# [Work to complete]
Every entry needs to be written out again exactly.

# [Materials provided]
===
Task: estimate the r²SCAN+SOC result for Nb2 Ti3 V4 (P-3m1) (+2% biaxial strain in the (0001) plane).
Answer: average volume per atom 15.9 Å³/atom

Q: What does PBEsol give for In6AlP2Sb5 (R3m)?
A: The average volume per atom is 31.0 Å³/atom.

Q: What does HSE06 give for FeSeO (P21/c) (+2.4% biaxial strain in the (100) plane)?
A: The average volume per atom is 12.6 Å³/atom.

Task: estimate the PET-OMat-S (machine-learned potential) result for Cd3 Hg1 Te8 Zn4 (R3m).
Answer: average volume per atom 33.0 Å³/atom

Task: estimate the GFN1-xTB (tight binding) result for Al1 Ga4 In1 N6 (R3) (-1% biaxial strain in the (11-20) plane).
Answer: average volume per atom 13.3 Å³/atom

Q: What does MACE-MPA-0 (machine-learned potential) give for Ag3 Pt1 (Pm-3m)?
A: The average volume per atom is 17.2 Å³/atom.

Q: What does PBEsol give for ZrTi3B2 (Cm)?
A: The average volume per atom is 13.6 Å³/atom.

Q: What does rev-vdW-DF2 give for S3 Se1 W2 (Cm)?
A: The average volume per atom is 18.7 Å³/atom.

Task: estimate the rVV10 result for Br1 I5 Zr2 (Amm2).
Answer: average volume per atom 37.0 Å³/atom

In the lab, unstrained Te4 Ti5 (I4/m) shows a volume of 21.65 Å³/atom (diffraction).
Task: estimate the PBEsol result for Te4 Ti5 (I4/m) (+1.6% biaxial strain in the (100) plane).
Answer: average volume per atom 21.0 Å³/atom

Task: estimate the HSE06 result for Ag12 Au1 In3 (Fmm2).
Answer: average volume per atom 18.4 Å³/atom

As measured, C6H2Cl2O4 (P21/c) at ambient pressure has a volume of 12.31 Å³/atom (100 K, diffraction).
Q: What does PBEsol+D3(BJ) give for C6H2Cl2O4 (P21/c) (at 6 GPa)?
A: The average volume per atom is 9.6 Å³/atom.

Q: What does r2SCAN give for Pd3Pt3Al8 (P2/m)?
A: The average volume per atom is 16.3 Å³/atom.

Task: estimate the HSE06 result for V2MoIr9 (P4/mmm).
Answer: average volume per atom 13.8 Å³/atom

Experimentally, Ag1 Al1 O2 (P63/mmc) has a volume of 11.09 Å³/atom (diffraction).
Task: estimate the MACE-MPA-0 (machine-learned potential) result for Ag1 Al1 O2 (P6_3/mmc).
Answer: average volume per atom 11.5 Å³/atom

Q: What does PET-OMat-S (machine-learned potential) give for Ge1 Si8 Sn3 (Cm) (-0.75% uniaxial strain along [001])?
A: The average volume per atom is 25.8 Å³/atom.

Task: estimate the SevenNet-0 (machine-learned potential) result for Fe1 P1 Se1 (P2_1/c) (-0.75% uniaxial strain along [001]).
Answer: average volume per atom 14.4 Å³/atom

Task: estimate the PBEsol result for Al2 C3 Mg1 Nb6 (Cc).
Answer: average volume per atom 14.7 Å³/atom

Q: What does r2SCAN give for VCu5 (Cmmm)?
A: The average volume per atom is 12.2 Å³/atom.

Task: estimate the r2SCAN result for As1 Mn2 P1 Pt10 (I4/mmm) (no spin).
Answer: average volume per atom 15.1 Å³/atom

Q: What does PBEsol give for Ga1 O3 Sc1 (Cmcm)?
A: The average volume per atom is 9.7 Å³/atom.

Q: What does HSE06 give for Ge2 Se8 Si1 Sn1 (P-4) (+0.5% biaxial strain in the (100) plane)?
A: The average volume per atom is 29.5 Å³/atom.

Q: What does r2SCAN give for Ga3 La1 Ni1 (I4mm) (+0.75% uniaxial strain along [001])?
A: The average volume per atom is 18.7 Å³/atom.

Q: What does SevenNet-0+D3(BJ) (machine-learned potential) give for BaAgPO4 (P-42c)?
A: The average volume per atom is 20.3 Å³/atom.

As measured, FePt (P4/mmm) has a volume of 13.80 Å³/atom (diffraction).
Task: estimate the LDA result for L10 FePt.
Answer: average volume per atom 13.0 Å³/atom

Q: What does PBEsol give for Cd4 Fe3 Ru1 (P4/mmm)?
A: The average volume per atom is 15.4 Å³/atom.

Task: estimate the r2SCAN result for K3 Nb1 O2 S1 Se1 (Cmm2).
Answer: average volume per atom 28.2 Å³/atom

Task: estimate the PBEsol result for Ba2 O2 Pb1 S2 (P2_1/m).
Answer: average volume per atom 22.9 Å³/atom

Q: What does r2SCAN give for chalcopyrite ZnSiAs2 (-1.2% biaxial strain in the (110) plane)?
A: The average volume per atom is 21.1 Å³/atom.

Q: What does MACE-MPA-0 (machine-learned potential) give for Fe4 Mn3 (I4/mmm)?
A: The average volume per atom is 11.2 Å³/atom.

Q: What does HSE06 give for Pd3Cu3Ga2 (Pmmm)?
A: The average volume per atom is 13.6 Å³/atom.

Q: What does HSE06+D3(BJ) give for Re1 S4 Se4 W3 (Imm2)?
A: The average volume per atom is 17.8 Å³/atom.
===
# [Solution]
Task: estimate the r²SCAN+SOC result for Nb2 Ti3 V4 (P-3m1) (+2% biaxial strain in the (0001) plane).
Answer: average volume per atom 15.9 Å³/atom

Q: What does PBEsol give for In6AlP2Sb5 (R3m)?
A: The average volume per atom is 31.0 Å³/atom.

Q: What does HSE06 give for FeSeO (P21/c) (+2.4% biaxial strain in the (100) plane)?
A: The average volume per atom is 12.6 Å³/atom.

Task: estimate the PET-OMat-S (machine-learned potential) result for Cd3 Hg1 Te8 Zn4 (R3m).
Answer: average volume per atom 33.0 Å³/atom

Task: estimate the GFN1-xTB (tight binding) result for Al1 Ga4 In1 N6 (R3) (-1% biaxial strain in the (11-20) plane).
Answer: average volume per atom 13.3 Å³/atom

Q: What does MACE-MPA-0 (machine-learned potential) give for Ag3 Pt1 (Pm-3m)?
A: The average volume per atom is 17.2 Å³/atom.

Q: What does PBEsol give for ZrTi3B2 (Cm)?
A: The average volume per atom is 13.6 Å³/atom.

Q: What does rev-vdW-DF2 give for S3 Se1 W2 (Cm)?
A: The average volume per atom is 18.7 Å³/atom.

Task: estimate the rVV10 result for Br1 I5 Zr2 (Amm2).
Answer: average volume per atom 37.0 Å³/atom

In the lab, unstrained Te4 Ti5 (I4/m) shows a volume of 21.65 Å³/atom (diffraction).
Task: estimate the PBEsol result for Te4 Ti5 (I4/m) (+1.6% biaxial strain in the (100) plane).
Answer: average volume per atom 21.0 Å³/atom

Task: estimate the HSE06 result for Ag12 Au1 In3 (Fmm2).
Answer: average volume per atom 18.4 Å³/atom

As measured, C6H2Cl2O4 (P21/c) at ambient pressure has a volume of 12.31 Å³/atom (100 K, diffraction).
Q: What does PBEsol+D3(BJ) give for C6H2Cl2O4 (P21/c) (at 6 GPa)?
A: The average volume per atom is 9.6 Å³/atom.

Q: What does r2SCAN give for Pd3Pt3Al8 (P2/m)?
A: The average volume per atom is 16.3 Å³/atom.

Task: estimate the HSE06 result for V2MoIr9 (P4/mmm).
Answer: average volume per atom 13.8 Å³/atom

Experimentally, Ag1 Al1 O2 (P63/mmc) has a volume of 11.09 Å³/atom (diffraction).
Task: estimate the MACE-MPA-0 (machine-learned potential) result for Ag1 Al1 O2 (P6_3/mmc).
Answer: average volume per atom 11.5 Å³/atom

Q: What does PET-OMat-S (machine-learned potential) give for Ge1 Si8 Sn3 (Cm) (-0.75% uniaxial strain along [001])?
A: The average volume per atom is 25.8 Å³/atom.

Task: estimate the SevenNet-0 (machine-learned potential) result for Fe1 P1 Se1 (P2_1/c) (-0.75% uniaxial strain along [001]).
Answer: average volume per atom 14.4 Å³/atom

Task: estimate the PBEsol result for Al2 C3 Mg1 Nb6 (Cc).
Answer: average volume per atom 14.7 Å³/atom

Q: What does r2SCAN give for VCu5 (Cmmm)?
A: The average volume per atom is 12.2 Å³/atom.

Task: estimate the r2SCAN result for As1 Mn2 P1 Pt10 (I4/mmm) (no spin).
Answer: average volume per atom 15.1 Å³/atom

Q: What does PBEsol give for Ga1 O3 Sc1 (Cmcm)?
A: The average volume per atom is 9.7 Å³/atom.

Q: What does HSE06 give for Ge2 Se8 Si1 Sn1 (P-4) (+0.5% biaxial strain in the (100) plane)?
A: The average volume per atom is 29.5 Å³/atom.

Q: What does r2SCAN give for Ga3 La1 Ni1 (I4mm) (+0.75% uniaxial strain along [001])?
A: The average volume per atom is 18.7 Å³/atom.

Q: What does SevenNet-0+D3(BJ) (machine-learned potential) give for BaAgPO4 (P-42c)?
A: The average volume per atom is 20.3 Å³/atom.

As measured, FePt (P4/mmm) has a volume of 13.80 Å³/atom (diffraction).
Task: estimate the LDA result for L10 FePt.
Answer: average volume per atom 13.0 Å³/atom

Q: What does PBEsol give for Cd4 Fe3 Ru1 (P4/mmm)?
A: The average volume per atom is 15.4 Å³/atom.

Task: estimate the r2SCAN result for K3 Nb1 O2 S1 Se1 (Cmm2).
Answer: average volume per atom 28.2 Å³/atom

Task: estimate the PBEsol result for Ba2 O2 Pb1 S2 (P2_1/m).
Answer: average volume per atom 22.9 Å³/atom

Q: What does r2SCAN give for chalcopyrite ZnSiAs2 (-1.2% biaxial strain in the (110) plane)?
A: The average volume per atom is 21.1 Å³/atom.

Q: What does MACE-MPA-0 (machine-learned potential) give for Fe4 Mn3 (I4/mmm)?
A: The average volume per atom is 11.2 Å³/atom.

Q: What does HSE06 give for Pd3Cu3Ga2 (Pmmm)?
A: The average volume per atom is 13.6 Å³/atom.

Q: What does HSE06+D3(BJ) give for Re1 S4 Se4 W3 (Imm2)?
A: The average volume per atom is 17.8 Å³/atom.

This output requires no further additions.